#### EXERCISE REQUIREMENTS:
Check these three statements against the speed problems below and answer yes or no for each, quoting the words that decide it: (a) the policeman needs 2 hours to catch the thief; (b) Jerry's speed comes out as 0.12km/hr; (c) the taxi is slower on its return journey than on its onward journey.
[SOURCE PASSAGE — start]
## IBM Sample Problem Using Speed

Question 1
A policeman starts chasing a thief 30 minutes after the thief had run from a spot. With an average speed of 20km per hour, he takes 2 hours to catch the thief. What is the average speed of the thief?
a)16km/hr b)25km/hr c)24km/hr d)18km/hr
Solution:
As given, the average speed of the policeman = 20km/hr.
He takes 2 hours to catch the thief, so from formula, "distance = speed x time" we have
The total distance covered by the police to catch the thief = 20 x 2 = 40 km (This value is also equal to the distance run by thief before being caught by Police.)
Policeman had started late by 30 minutes and took 2 hours to catch the running thief.
Above means that the thief takes (30minutes + 2 hours =) 5/2 hours to reach 40km.
So the speed of the thief = 40/(5/2) = 40 x 2 / 5 = 16 km/hr.
Question 2
From a particular spot, Tom started to chase Jerry which had left the spot before 30 minutes. Tom ran across a highway and three streets. After travelling 1 hour Tom met Jerry at a distance if 120 meters. Find the ratio of the speed of Tom to that of Jerry.
a)X=2,Y=1 b)X=3,Y=2 c)X=5,Y=2 d)X=4,Y=3
Solution :
Part :1 To find the speed of Tom
As given in the question, the total time taken by Tom = 1 hour and
The total distance = 120 meters = 0.12 km
Now, the speed of Tom = distance / time = 0.12 / 1 = 0.12km/hr
Part :2 To find the speed of Jerry
The total time taken by Jerry = 30 minutes + 1 hour = 3/2 hour
Distance = 0.12km
Then, the speed of Jerry = 0.12/(3/2) = 0.08km/hr.
Part :3 To find the ratio of the speed of Tom to that of Jerry
Based on part 1 and 2, ratio of the speed of Tom and Jerry = 0.12:0.08 = 3:2
Question 3
A call taxi started from certain place A at 7.00am. The taxi reached its destination, waited there for 30 minutes and returned back to A. The destination is 100 meters from A. The speed of the taxi is 50 meters per hour. In return journey, taxi travels with 20% greater speed (as compared to onward journey speed). At what time it will return to A?
a)11.00am b)11.10am c)11.20am d)12.10pm
Solution:
From the question, the distance between A and the destination is 100 meters and speed of the taxi is 50mph.
Then the time taken to reach the destination = Time = distance / speed = 100/50 hr = 2 hours.
[SOURCE PASSAGE — finish]
[SUPPLIED MATERIAL — start]
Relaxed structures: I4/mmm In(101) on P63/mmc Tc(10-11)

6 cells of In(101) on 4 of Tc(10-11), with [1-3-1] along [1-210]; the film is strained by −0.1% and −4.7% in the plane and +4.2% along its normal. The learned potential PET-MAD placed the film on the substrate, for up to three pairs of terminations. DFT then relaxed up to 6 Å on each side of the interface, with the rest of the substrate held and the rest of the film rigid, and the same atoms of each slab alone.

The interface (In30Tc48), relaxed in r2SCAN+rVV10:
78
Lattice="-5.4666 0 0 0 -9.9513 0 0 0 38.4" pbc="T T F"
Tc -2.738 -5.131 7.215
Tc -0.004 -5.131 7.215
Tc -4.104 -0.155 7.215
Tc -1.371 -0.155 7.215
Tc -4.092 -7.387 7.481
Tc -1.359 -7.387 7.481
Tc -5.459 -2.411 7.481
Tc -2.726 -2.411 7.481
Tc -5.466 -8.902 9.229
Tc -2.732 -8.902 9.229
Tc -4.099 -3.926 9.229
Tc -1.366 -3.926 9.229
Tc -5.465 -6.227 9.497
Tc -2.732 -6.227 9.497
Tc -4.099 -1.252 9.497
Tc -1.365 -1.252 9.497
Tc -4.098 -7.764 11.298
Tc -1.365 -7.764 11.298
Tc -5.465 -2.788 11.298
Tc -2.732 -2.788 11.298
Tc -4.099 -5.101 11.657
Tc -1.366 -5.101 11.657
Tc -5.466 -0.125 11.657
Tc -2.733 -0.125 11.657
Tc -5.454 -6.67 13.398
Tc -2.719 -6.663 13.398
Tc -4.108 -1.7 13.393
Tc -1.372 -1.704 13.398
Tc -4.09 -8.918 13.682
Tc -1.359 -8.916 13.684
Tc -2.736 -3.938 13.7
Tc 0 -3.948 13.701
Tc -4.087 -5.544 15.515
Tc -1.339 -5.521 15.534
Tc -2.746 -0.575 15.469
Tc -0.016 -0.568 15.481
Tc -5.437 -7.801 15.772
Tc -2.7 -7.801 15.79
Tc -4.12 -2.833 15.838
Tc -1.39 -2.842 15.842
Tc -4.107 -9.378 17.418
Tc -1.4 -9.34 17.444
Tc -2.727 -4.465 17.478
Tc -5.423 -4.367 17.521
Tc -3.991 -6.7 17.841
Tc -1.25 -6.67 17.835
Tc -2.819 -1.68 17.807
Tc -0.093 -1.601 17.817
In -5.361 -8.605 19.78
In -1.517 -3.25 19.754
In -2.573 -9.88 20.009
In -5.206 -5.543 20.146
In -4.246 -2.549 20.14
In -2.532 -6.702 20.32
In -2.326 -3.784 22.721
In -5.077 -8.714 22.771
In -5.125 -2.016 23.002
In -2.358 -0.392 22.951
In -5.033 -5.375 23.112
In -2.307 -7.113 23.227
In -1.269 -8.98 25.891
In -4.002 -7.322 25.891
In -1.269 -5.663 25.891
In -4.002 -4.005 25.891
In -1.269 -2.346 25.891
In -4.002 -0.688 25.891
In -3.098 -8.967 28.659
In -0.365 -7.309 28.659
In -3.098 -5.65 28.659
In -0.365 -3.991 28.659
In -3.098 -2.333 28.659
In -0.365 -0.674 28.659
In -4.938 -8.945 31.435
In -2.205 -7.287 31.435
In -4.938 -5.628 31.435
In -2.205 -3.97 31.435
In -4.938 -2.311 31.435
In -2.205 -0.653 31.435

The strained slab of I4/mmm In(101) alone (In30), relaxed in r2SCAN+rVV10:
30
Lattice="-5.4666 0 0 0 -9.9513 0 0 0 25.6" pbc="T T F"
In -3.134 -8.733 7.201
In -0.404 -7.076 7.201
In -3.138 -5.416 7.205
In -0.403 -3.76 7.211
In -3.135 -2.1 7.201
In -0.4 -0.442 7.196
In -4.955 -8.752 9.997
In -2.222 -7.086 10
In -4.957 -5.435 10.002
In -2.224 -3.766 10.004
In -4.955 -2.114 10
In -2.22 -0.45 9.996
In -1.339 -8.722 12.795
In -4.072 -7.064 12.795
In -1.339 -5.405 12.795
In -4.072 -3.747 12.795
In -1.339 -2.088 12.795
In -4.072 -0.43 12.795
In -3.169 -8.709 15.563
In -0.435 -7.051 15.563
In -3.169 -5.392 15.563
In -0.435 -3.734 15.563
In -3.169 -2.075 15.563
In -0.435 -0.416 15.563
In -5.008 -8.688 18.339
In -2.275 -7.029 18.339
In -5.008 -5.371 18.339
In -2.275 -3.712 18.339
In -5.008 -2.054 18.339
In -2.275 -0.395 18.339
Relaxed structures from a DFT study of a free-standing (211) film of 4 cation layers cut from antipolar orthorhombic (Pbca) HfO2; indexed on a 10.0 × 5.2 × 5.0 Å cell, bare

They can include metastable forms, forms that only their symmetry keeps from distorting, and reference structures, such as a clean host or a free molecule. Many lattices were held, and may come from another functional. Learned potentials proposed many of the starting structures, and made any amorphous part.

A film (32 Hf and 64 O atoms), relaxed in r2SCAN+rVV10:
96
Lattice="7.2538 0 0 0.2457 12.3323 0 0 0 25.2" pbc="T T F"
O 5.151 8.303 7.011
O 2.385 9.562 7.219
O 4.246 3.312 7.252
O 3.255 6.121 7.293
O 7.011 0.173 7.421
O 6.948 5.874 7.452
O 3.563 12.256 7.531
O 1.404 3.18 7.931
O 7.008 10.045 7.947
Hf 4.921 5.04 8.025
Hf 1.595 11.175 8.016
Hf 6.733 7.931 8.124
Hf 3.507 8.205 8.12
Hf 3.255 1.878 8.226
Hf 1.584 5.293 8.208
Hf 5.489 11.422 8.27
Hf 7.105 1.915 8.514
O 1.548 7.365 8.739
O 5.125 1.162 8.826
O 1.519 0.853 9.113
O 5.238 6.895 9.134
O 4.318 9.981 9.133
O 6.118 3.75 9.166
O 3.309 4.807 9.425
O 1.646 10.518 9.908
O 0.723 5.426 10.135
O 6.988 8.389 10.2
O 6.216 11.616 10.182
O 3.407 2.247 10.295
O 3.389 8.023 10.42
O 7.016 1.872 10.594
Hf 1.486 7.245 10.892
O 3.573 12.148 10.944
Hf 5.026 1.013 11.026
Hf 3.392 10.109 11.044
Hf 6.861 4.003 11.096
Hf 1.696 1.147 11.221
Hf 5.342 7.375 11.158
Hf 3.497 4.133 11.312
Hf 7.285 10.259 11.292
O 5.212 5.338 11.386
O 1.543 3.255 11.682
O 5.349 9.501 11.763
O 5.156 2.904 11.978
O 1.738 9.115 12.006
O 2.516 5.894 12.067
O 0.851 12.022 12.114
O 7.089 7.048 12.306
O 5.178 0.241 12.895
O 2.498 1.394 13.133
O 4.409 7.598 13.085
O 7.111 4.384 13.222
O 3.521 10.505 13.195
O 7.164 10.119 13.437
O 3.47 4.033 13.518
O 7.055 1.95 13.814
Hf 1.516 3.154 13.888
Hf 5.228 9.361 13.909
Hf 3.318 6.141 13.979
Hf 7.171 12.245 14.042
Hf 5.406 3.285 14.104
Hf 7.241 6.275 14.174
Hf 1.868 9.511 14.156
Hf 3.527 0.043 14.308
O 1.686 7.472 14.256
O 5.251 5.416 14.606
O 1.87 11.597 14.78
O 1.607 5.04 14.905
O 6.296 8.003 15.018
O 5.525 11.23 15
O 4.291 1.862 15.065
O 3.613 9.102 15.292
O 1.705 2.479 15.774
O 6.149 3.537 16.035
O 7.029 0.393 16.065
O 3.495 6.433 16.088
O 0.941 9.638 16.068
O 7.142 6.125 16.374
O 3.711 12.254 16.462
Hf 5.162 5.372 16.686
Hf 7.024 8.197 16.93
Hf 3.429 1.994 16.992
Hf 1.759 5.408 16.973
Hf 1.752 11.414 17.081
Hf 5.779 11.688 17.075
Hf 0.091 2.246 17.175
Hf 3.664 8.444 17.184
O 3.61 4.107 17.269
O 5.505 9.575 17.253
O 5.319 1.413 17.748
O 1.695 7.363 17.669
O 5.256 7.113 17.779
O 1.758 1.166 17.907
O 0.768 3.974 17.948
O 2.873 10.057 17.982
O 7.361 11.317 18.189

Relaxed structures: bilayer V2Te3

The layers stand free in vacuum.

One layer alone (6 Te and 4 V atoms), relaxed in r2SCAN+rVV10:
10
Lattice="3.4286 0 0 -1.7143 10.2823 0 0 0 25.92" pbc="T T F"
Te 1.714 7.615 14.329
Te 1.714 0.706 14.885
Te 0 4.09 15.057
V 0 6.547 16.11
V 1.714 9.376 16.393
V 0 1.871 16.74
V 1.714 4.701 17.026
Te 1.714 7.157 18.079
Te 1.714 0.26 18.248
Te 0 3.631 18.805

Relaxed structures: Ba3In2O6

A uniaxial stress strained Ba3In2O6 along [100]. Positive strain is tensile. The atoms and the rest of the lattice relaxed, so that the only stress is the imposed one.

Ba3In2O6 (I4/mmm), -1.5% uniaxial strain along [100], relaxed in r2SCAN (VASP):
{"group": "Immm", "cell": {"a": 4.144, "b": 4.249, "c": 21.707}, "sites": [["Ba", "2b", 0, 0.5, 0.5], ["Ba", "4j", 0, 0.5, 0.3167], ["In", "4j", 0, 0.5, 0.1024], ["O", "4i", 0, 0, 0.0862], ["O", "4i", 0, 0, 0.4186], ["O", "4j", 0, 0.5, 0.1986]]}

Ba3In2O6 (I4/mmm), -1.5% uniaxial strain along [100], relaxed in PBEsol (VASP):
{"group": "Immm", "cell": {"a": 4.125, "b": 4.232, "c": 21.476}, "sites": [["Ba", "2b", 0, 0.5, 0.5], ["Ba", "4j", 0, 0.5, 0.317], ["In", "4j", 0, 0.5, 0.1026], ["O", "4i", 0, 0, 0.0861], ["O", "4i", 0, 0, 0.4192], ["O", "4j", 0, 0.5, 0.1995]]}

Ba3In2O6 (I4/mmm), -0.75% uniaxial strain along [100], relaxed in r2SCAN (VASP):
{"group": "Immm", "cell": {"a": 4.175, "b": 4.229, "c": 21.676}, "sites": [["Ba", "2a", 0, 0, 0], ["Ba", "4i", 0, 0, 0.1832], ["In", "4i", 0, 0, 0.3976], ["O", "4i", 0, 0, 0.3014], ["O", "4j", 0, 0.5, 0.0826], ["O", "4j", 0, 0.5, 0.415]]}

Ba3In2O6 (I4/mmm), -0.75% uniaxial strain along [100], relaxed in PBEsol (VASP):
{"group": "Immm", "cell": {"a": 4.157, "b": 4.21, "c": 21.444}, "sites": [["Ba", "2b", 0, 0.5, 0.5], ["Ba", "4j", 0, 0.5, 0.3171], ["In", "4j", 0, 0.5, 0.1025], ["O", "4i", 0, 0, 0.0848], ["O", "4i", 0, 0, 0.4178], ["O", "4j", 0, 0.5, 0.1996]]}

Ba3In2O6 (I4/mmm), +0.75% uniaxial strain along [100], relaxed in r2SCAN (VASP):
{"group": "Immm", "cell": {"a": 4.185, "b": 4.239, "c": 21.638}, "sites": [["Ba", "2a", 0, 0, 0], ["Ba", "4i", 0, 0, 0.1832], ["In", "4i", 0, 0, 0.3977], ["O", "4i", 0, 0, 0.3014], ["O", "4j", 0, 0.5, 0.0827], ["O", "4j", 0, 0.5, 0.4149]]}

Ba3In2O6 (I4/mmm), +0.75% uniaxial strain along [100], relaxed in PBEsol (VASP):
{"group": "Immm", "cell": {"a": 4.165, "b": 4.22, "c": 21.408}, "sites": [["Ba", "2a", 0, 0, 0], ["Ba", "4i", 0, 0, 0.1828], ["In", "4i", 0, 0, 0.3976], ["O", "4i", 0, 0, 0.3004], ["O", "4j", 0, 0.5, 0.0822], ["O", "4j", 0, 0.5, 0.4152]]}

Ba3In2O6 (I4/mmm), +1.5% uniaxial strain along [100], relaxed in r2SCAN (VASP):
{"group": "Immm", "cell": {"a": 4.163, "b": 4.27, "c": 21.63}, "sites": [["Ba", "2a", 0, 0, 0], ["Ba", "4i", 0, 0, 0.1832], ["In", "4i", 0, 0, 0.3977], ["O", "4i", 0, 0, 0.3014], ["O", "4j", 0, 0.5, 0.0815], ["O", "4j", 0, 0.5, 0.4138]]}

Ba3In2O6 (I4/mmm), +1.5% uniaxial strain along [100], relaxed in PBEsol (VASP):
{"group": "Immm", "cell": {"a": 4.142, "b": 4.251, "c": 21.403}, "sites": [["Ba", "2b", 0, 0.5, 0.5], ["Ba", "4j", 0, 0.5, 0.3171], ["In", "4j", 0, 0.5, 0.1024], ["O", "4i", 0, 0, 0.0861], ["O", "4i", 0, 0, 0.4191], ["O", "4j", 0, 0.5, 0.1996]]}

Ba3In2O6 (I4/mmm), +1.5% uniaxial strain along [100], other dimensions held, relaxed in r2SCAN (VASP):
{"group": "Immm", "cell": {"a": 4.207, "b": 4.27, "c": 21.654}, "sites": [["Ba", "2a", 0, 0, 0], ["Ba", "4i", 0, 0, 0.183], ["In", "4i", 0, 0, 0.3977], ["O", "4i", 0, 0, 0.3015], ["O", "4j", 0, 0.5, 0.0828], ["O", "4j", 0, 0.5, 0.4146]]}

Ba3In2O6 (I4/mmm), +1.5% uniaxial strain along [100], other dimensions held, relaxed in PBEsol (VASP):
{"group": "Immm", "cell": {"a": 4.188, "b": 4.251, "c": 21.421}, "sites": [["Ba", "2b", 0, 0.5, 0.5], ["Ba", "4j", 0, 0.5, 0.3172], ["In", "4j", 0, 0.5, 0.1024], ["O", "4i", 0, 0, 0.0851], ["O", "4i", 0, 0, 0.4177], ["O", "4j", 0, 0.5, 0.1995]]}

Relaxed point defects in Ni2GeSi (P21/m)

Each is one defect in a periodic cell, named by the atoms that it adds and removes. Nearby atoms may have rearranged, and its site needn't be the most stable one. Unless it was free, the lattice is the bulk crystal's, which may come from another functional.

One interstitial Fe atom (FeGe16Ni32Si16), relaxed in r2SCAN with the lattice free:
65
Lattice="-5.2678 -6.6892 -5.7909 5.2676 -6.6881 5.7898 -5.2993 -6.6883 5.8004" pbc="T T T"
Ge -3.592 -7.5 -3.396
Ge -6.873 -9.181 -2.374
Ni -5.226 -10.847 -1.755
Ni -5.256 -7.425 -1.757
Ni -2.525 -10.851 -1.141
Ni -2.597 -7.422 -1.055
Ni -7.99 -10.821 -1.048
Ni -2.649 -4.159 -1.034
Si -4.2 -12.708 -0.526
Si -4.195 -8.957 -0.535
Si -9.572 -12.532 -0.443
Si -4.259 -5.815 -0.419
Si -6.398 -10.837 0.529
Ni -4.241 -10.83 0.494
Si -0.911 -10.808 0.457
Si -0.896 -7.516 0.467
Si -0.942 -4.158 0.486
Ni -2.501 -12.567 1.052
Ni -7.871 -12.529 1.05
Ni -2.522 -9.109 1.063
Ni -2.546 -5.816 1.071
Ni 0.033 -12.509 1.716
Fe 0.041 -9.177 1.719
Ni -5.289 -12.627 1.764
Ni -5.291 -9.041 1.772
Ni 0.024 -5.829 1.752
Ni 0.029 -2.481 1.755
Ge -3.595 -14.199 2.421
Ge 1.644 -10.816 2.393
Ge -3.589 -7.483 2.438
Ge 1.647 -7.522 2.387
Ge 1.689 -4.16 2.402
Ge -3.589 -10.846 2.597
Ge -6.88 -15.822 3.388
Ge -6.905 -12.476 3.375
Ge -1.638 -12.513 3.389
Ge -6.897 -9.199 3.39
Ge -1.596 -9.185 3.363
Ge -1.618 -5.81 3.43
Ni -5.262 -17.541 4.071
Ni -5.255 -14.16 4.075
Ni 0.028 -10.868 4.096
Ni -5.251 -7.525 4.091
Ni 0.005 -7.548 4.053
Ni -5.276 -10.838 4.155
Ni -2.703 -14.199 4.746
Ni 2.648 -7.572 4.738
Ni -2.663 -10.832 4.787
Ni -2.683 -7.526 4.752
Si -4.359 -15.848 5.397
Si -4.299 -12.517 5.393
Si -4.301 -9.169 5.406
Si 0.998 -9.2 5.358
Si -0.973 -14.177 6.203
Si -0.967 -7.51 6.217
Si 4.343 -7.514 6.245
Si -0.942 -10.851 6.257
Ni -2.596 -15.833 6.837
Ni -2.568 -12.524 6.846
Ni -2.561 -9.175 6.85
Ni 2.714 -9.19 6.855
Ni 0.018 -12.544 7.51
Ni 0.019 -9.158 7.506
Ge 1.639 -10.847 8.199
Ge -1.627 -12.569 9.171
[SUPPLIED MATERIAL — finish]
#### SOLUTION FOR THIS EXERCISE:
(a) Yes: "He takes 2 hours to catch the thief"
(b) No: "the speed of Jerry = 0.12/(3/2) = 0.08km/hr"
(c) No: "In return journey, taxi travels with 20% greater speed (as compared to onward journey speed)"